**Task objective**
Check the three statements here against the text on legal immigration numbers, giving yes or no for each along with the deciding words quoted exactly.
1. Trump's detailed plan came out over the weekend.
2. Trump was one of the candidates who had already been advancing the idea in recent months that federal policies on legal immigration are not serving the American worker.
3. Trump spoke of cutting visas only for low-skill foreign workers.

**Text under study**
#####

Trump joins critical mass of other candidates in making LEGAL immigration numbers a big issue

Updated: February 19th, 2016, 10:32 am

Published:  

  by  Roy Beck

The weight of Donald Trump's front-runner status and his detailed plan released over the weekend tipped the balance among the Republicans' 2016 Presidential field so that the dominant position now is that immigration policy is a jobs and wage issue.

And he joins several candidates in raising the question in one way or another of whether LEGAL immigration ought to be reduced.

Several candidates had already been advancing the idea in recent months that federal policies on LEGAL immigration are not serving the interests of the American worker.

Trump had not been one of them. He had seemed to be siding with other candidates who fall more in the typical "illegal bad, legal good" views on immigration. That group seemed to hold slightly more sway in the debate, thus far. But then this weekend, Trump joined those who have been questioning policies on legal immigration, and he did so with perhaps the strongest statement of them all, including this passage:

We need to control the admission of new low-earning workers in order to: help wages grow, get teenagers back to work, aid minorities' rise into the middle class, help schools and communities falling behind, and to ensure our immigrant members of the national family become part of the American dream." -- TRUMP

He didn't limit his talk on cutting visas to low-skill foreign workers. He went on to decry efforts to increase work visas given to higher-skill foreign workers, setting himself up against Marco Rubio who he cat-called as the "personal senator" of Facebook founder Mark Zuckerberg.

#####

**Supplied information**
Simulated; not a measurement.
{"formula": "CrTeBr", "space_group": "P3m1", "property": "electric field gradients and quadrupole couplings", "method": {"name": "r²SCAN+rVV10", "program": "dft", "known_error": "In our tests on 74 crystals, none a known magnet or with a U, 83 quadrupole couplings lay typically 10% from the measured ones, but small ones can be far off, and in four salts with nearly degenerate d orbitals Fe's Mössbauer splittings were mostly 1.6 to 3 times too large."}, "notes": ["The gradients are for atoms at rest. Vzz is the tensor's principal value of largest size. A coupling is the size of eQVzz/h, for the isotope's tabulated quadrupole moment Q (Stone, IAEA, INDC(NDS)-0833, 2021).", "Spin–orbit coupling is left out, which can move the gradients at and beside Te. In our tests it moved some heavy elements' by next to nothing, and Bi's in Bi₂Se₃ by over half.", "The gradients are those of the magnetic state, whose order, uneven filling of the orbitals or slight distortion can give a site a gradient or an asymmetry that the structure's symmetry forbids. Where it makes a site's atoms differ, the largest is given. An NQR line leaves out the hyperfine field of that order, which would split it.", "The remaining notes are on the crystal's structure and ground state.", "Without a U, the gap in r²SCAN+rVV10 of a compound with moments on an open d shell can be several times too narrow.", "With spin–orbit coupling a gap in r²SCAN+rVV10 is usually too narrow, so it needn't be nearer the real one than the gap without.", "r²SCAN+rVV10 can choose the wrong magnetic order, or give one to a crystal that really has none."], "caution": "The crystal's structure or ground state is in some doubt; see the notes after the results.", "structure": {"cell": {"a": 3.771, "c": 6.477}, "sites": [["Cr", "1a", 0, 0, 0], ["Te", "1b", "1/3", "2/3", 0.24], ["Br", "1c", "2/3", "1/3", 0.7663]], "relaxed_in": "r²SCAN+rVV10", "starting_structure": "a calculated one from the Alexandria database"}, "values": {"sites": {"Cr": {"Vzz_1e21_V_per_m2": 0.29, "asymmetry": 0.0, "isotope": "53Cr", "quadrupole_coupling_size_MHz": 1.06, "highest_NQR_line_MHz": 0.532}, "Te": {"Vzz_1e21_V_per_m2": -16.2, "asymmetry": 0.0}, "Br": {"Vzz_1e21_V_per_m2": -1.14, "asymmetry": 0.0, "Vzz_axis": "along c", "isotope": "79Br", "quadrupole_coupling_size_MHz": 8.49, "highest_NQR_line_MHz": 4.25}}}, "ground_state": {"method": "r²SCAN+rVV10", "program": "dft", "energy_above_hull_meV_per_atom": 0, "magnetic_order": "ferromagnetic", "kind_of_order_is_decided_in_this_method": false}, "notes_on_the_results": {"notes": ["By Löwdin's projections, Br's p orbital along the axis of Vzz holds 1.81 electrons, and the two across it 1.80 each on average. These counts move charge from anions to cations, so they compare only between sites with like neighbours, and to about 0.03 electron. In our tests an imbalance of under 0.2 electron followed the gradient poorly.", "The remaining notes are on the crystal's structure and ground state.", "The magnetic order is undecided, since the lowest states are too close to rank with confidence.", "The gap depends on the order: in r²SCAN+rVV10 and on the same k-points, another state, with opposed spins and no net moment, has a gap that is 0.24 eV wider."]}, "run_times": {"this_property": ["r²SCAN+rVV10 single point with electric field gradients (3 atoms, 576 k-points, spin-polarised): 42 s on 4 vCPUs (Intel Xeon).", "r²SCAN+rVV10 single point (3 atoms, 576 k-points, spin-polarised): 30 s on 4 vCPUs (Intel Xeon).", "Together these used 4.8 vCPU-minutes."]}}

#####

**Finished exercise**
1. Yes: "his detailed plan released over the weekend"
2. No: "Trump had not been one of them."
3. No: "He didn't limit his talk on cutting visas to low-skill foreign workers."